American photographer Brad Goldpaint beat thousands of amateur and professional photographers from around the globe to win the Royal Observatory Greenwich’s title of Insight Investment Astronomy Photographer of the Year 2018.
As well as securing the 10,000 pound top prize (roughly $12,780), his image takes pride of place in the exhibition of winning photographs opening at the National Maritime Museum on October 24.
The judges were captivated by Goldpaint’s awe-inspiring image. Taken in Moab, Utah, the photograph depicts a majestic composition of immense red-rock formations with the glorious Milky Way looming overhead on the right, and the Andromeda galaxy on the left.

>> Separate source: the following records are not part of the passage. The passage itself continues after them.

Calculated properties

rev-vdW-DF2 gives Se_S point defect in suspended monolayer 1T-HfS2 (remark: not checked against measurements) a ΔHf for q = 0 with solid Se and α-S as reservoirs of 0.45 eV. rev-vdW-DF2 predicts that an adatom of Se on free-standing monolayer WSe2 (2H) under 4% biaxial tension (remark: not checked against measurements) has a charge-neutral formation energy relative to the elemental solid of Se of 1.38 eV, a formation energy of the neutral defect under W-rich conditions of 2.05 eV and a formation energy of the neutral defect under Se-rich conditions of 1.38 eV. r²SCAN+rVV10 predicts that Sb_ad on free-standing ML 2H-MoS2 (remark: not checked against measurements) has a charge-neutral formation energy relative to the elemental solid of Sb of 2.51 eV. rev-vdW-DF2 gives Ta_Zr point defect in suspended monolayer 1T-ZrS2 (remark: not checked against measurements) a formation energy when neutral (from bcc Ta and hcp Zr) of 2.01 eV. r²SCAN+rVV10 predicts that substitutional defect In_S in an unsupported 2H-WS2 sheet one monolayer thick (remark: a lower bound, as the guest's own compounds aren't counted; not checked against measurements) has a formation enthalpy of the neutral defect in the W-rich limit, with the In chemical potential set by solid In of 2.15 eV and a formation enthalpy of the neutral defect in the S-rich limit, with the In chemical potential set by solid In of 3.42 eV. rev-vdW-DF2 gives Al on Mo's site in free-standing monolayer 2H-MoTe2 (remark: a lower bound, as the guest's own compounds aren't counted; not checked against measurements) an E_form of the neutral defect, Mo-rich, Al reference: fcc bulk of 2.26 eV and an E_form of the neutral defect, Te-rich, Al reference: fcc bulk of 1.73 eV. r²SCAN+rVV10 predicts that Pd on Pt's site beside a vacancy of Se in free-standing monolayer 1T-PtSe2 (remark: a lower bound, as the guest's own compounds aren't counted; not checked against measurements) has an E_form of the neutral defect, Pt-rich, Pd reference: fcc bulk of 1.73 eV and an E_form of the neutral defect, Se-rich, Pd reference: fcc bulk of 1.20 eV. rev-vdW-DF2 gives F adatom (on S face) on free-standing Janus 2H-MoSSe monolayer (remark: not checked against measurements) an E_form (neutral, from F2 gas) of -0.62 eV. hybrid DFT (HSE06) gives C_Sn point defect in suspended monolayer 1T-SnS2 (remark: not checked against measurements) a formation energy when neutral (from graphite and α-Sn) of 4.59 eV. hybrid DFT (HSE06) gives sulfur substituting for selenium in a free-standing black-phosphorus-like puckered SnSe monolayer (remark: not checked against measurements) a formation energy when neutral (from α-S and solid Se) of -0.01 eV. rev-vdW-DF2 gives Si substitutional at the Se site of freestanding single-layer InSe (remark: a lower bound, as the guest's own compounds aren't counted; not checked against measurements) an energy of formation when neutral, indium-rich, taking silicon from its diamond-structure crystal of 2.01 eV and an energy of formation when neutral, selenium-rich, taking silicon from its diamond-structure crystal of 2.90 eV. rev-vdW-DF2 gives Ir on Pt's site in free-standing monolayer 1T-PtS2 (remark: a lower bound, as the guest's own compounds aren't counted; not checked against measurements) an E_form of the neutral defect, Pt-rich, Ir reference: fcc bulk of 0.71 eV and an E_form of the neutral defect, S-rich, Ir reference: fcc bulk of -0.28 eV. hybrid DFT (HSE06) gives Mo_W in free-standing monolayer Janus 2H-WSSe (remark: not checked against measurements) a zero-charge formation energy from bcc Mo and bcc W metals of -0.30 eV. rev-vdW-DF2 predicts that Cr_ad on free-standing ML 2H-MoSe2 (remark: not checked against measurements) has a formation enthalpy of the neutral defect with respect to bcc Cr of 3.19 eV. hybrid DFT (HSE06) gives Se on N's site in free-standing monolayer h-BN (remark: depends on the cell's size; a lower bound, as the guest's own compounds aren't counted; not checked against measurements) a formation enthalpy of the neutral defect in the B-rich limit, with the Se chemical potential set by solid Se of 2.99 eV and a formation enthalpy of the neutral defect in the N-rich limit, with the Se chemical potential set by solid Se of 5.66 eV. rev-vdW-DF2 gives a single Ag atom adsorbed on suspended single-layer black phosphorus (remark: not checked against measurements) a neutral defect formation energy referenced to fcc Ag of 1.42 eV. r²SCAN+rVV10 predicts that Ge on Sn's site in free-standing monolayer 1T-SnSe2 (remark: not checked against measurements) has a formation energy when neutral (from diamond-structure Ge and α-Sn) of 0.96 eV. r²SCAN+rVV10 predicts that Ag substitutional at the Sn site of freestanding single-layer SnO (remark: not checked against measurements) has a formation energy when neutral (from fcc Ag and α-Sn) of 3.06 eV.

DFT results

| Crystal | Symmetry | System | Theory | Remark | Result |
|---|---|---|---|---|---|
| bare Ru(0001) | - | reaction HfCp(OMe)3 → C8H13HfO3* + H* (by C-H scission; HfCp(OMe)3 = (cyclopentadienyl)trimethoxohafnium) at a full inhibitor layer of (dimethylamino)trimethylsilane (bound by SiMe3(NMe2) → SiC5H14N* + ½ H2; 1.9 per nm²), less one molecule per cell,, 1.57 nm² cell | optB88-vdW//r2SCAN+rVV10 | not checked against measurements; an unconfirmed saddle | TS energy relative to separated reactants -1.46 eV; reaction barrier from the adsorbed state 0.61 eV; change in transition-state energy on inhibition, inhibited minus uninhibited, most favourable site on each surface 0.35 eV |
| hydroxyl-covered (0001) face of alpha-Al2O3 bearing 15.3 bridged OH groups per square nanometre | - | N atom (in C9H24HfN3; bonded to 2 C and Hf; one of 3 alike) of the adsorbed product of the step O-H* + Hf(NEtMe)4 → O-Hf(NEtMe)3* + HNEtMe, coverage 0.73 per nm² | PBEsol ΔSCF on r2SCAN+rVV10 geometries | not checked against measurements; the product may have lower forms | change in N 1s binding energy from its value for N bonded to 2 C and one Hf in tetrakis(ethylmethylamido)hafnium(IV) vapour -1.53 eV |
| aqueous conversion of [Fe(CH2N5)(H2O)5]⁺ (octahedral, quintet, ligand bound by 1 ring N) to [Fe(CH2N5)(H2O)4]⁺ (trigonal bipyramidal, quintet, ligand bound by 1 ring N) | - | balanced by liquid water; ligand, in any protonation state: 5-aminotetrazolate | ωB97M-V/SMD//B3LYP-D4 with no outer waters | not checked against measurements | standard Gibbs free energy change at 25 °C 11.5 kJ/mol |
| bulk AlF3 | R-3c | etch reaction AlF3(s) + CH4(g) → AlF2(CH3)(g) + HF(g) | rev-vdW-DF2//r2SCAN+rVV10 | only r2SCAN+rVV10 has a lab check's verdict | overall reaction energy per removed atom 4.50 eV |
| aqueous conversion of [FeF2(OH)(H2O)3]⁻ (octahedral, quintet) to [FeF2(OH)(H2O)]⁻ (tetrahedral, quintet) | - | balanced by liquid water | ωB97M-V/SMD//B3LYP-D4 with 12 explicit outer waters and a learned potential's vibrations | not checked against measurements; unsure by about 10 kJ/mol | standard Gibbs free energy change at 25 °C 28.0 kJ/mol |
| (bis(trimethylsilyl)amido)diethylindium adsorbed on α-cristobalite SiO2(101) with 4.9 single silanols per nm² | - | coverage 0.61 per nm², intact | HSE06-D3//r2SCAN+rVV10 | the same calculation in r2SCAN+rVV10 missed its lab check | adsorption energy E_ads (negative = exothermic) -1.27 eV |
| amorphous indium-zinc oxide (1:3 In:Zn) | - | In atom (neighbours O at 2.04, 2.07, 2.08 and 2.10 Å; nearest metal Zn at 3.10 Å; 2.45 Å from the defect) at an O vacancy (charge +1; the missing O was bonded to 2 In and 2 Zn; nearest metals Zn at 1.8 Å, Zn at 2.3 Å, In at 2.4 Å, In at 2.6 Å and Zn at 2.8 Å) | LAK on r2SCAN geometries | a learned potential made the glass; it may ionize in a larger cell; this form is never the stable one in HSE06 | s contribution to the local spin moment in the PAW sphere 0.004 electrons; p-orbital spin population in the atom's PAW sphere -0.001 electrons; d-orbital spin population in the atom's PAW sphere 0.002 electrons |
| TiO2 termination of the clean tetragonal SrTiO3(001) surface | - | etch step *Ti + *OH + HF(g) → *Ti-F + H2O(g) (HF turning OH into H2O, with its F going to Ti; once the site has reacted with 1 HF), 1.21 nm² cell | rev-vdW-DF2//r2SCAN+rVV10 | not checked against measurements | adsorption energy E_ads prior to reaction, with negative values for exothermic adsorption -0.87 eV; overall reaction energy, separated reactants to separated products -0.54 eV; reaction energy before product desorption, relative to the separated reactants -0.97 eV; desorption energy of the product molecule 0.43 eV |
| the aqueous cleavage of the Ge-Ge bond of Ge(GeH3)2F-GeH3 (a cluster model of germanium) by OH⁻ | - | 3 further explicit waters, etchant at 1 mol/L | r2SCAN-D4/SMD//B3LYP-D4 | this method missed its lab check | reactant-complex free energy at 25 °C, referenced to the free reactants 23.9 kJ/mol; ΔG of the product complex vs. separated reactants (25 °C) 10.4 kJ/mol |
| SiF3N(CH3)2* → N(CH3)2* + SiF3* on Si-terminated tetragonal WSi2(112) | - | - | optB88-vdW//rev-vdW-DF2 | not checked against measurements | ΔE of reaction with adsorbates at infinite separation -0.69 eV |
| zinc-blende GaAs | F-43m | interstitial H, charge 0, spin 1/2, about C3v symmetry, nucleus: Ga with 1 H at 1.68 Å and 3 As at 2.43 Å, 3.39 Å from the atom with the most spin | r2SCAN on HSE06 geometries | this charge is never the stable one | site spin magnetisation (Voronoi-cell integration) 0.130 electrons |
| phosphosilicate glass (P/Si molar ratio 0.125, simulated as Si32P4O74) | - | reaction Si-O + NH3 → Si-NH2 + H-O of one molecule with one Si-O bond, mean over 3 typical bonds | PBE0-D3(BJ) on r2SCAN+rVV10 geometries | the same calculation in r2SCAN+rVV10 missed its lab check on reaction energies; the glass is a bond-switching model; at some sites the attacked bond doesn't fully break | energy of reaction from the separated gas molecule and glass, negative when energetically favored 0.81 eV |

Competition judge Will Gater said: “For me this superb image is emblematic of everything it means to be an astrophotographer; the balance between light and dark, the contrasting textures and tones of land and sky and the photographer alone under a starry canopy of breathtaking scale and beauty.”
Winning images of the other categories and special prizes include the breathtaking Aurora Borealis above the fjord in the gorgeous Lofoten archipelago, in Northern Norway by Mikkel Beiter (Denmark); the image taken by Nicolas Lefaudeux (France) showcases the August total solar eclipse surrounded by the blue star Regulus – the little King – and the red planet Mars; a remarkable parade of the planets in our solar system, which photographer Martin Lewis (UK) managed to capture from his own back garden; and the captivating image by Mario Cogo (Italy) of the Witch Head Nebula, a very faint molecular gas cloud, which is illuminated by supergiant star Rigel.
After a phenomenal increase in entries from our aspiring young astrophotographers in the Young Astronomy Photographer of the Year category, 15-year-old Fabian Dalpiaz (Italy) is taking home the top prize for his incredible photograph of a meteor passing over the magnificent autumnal landscape of the Alpe di Siusi.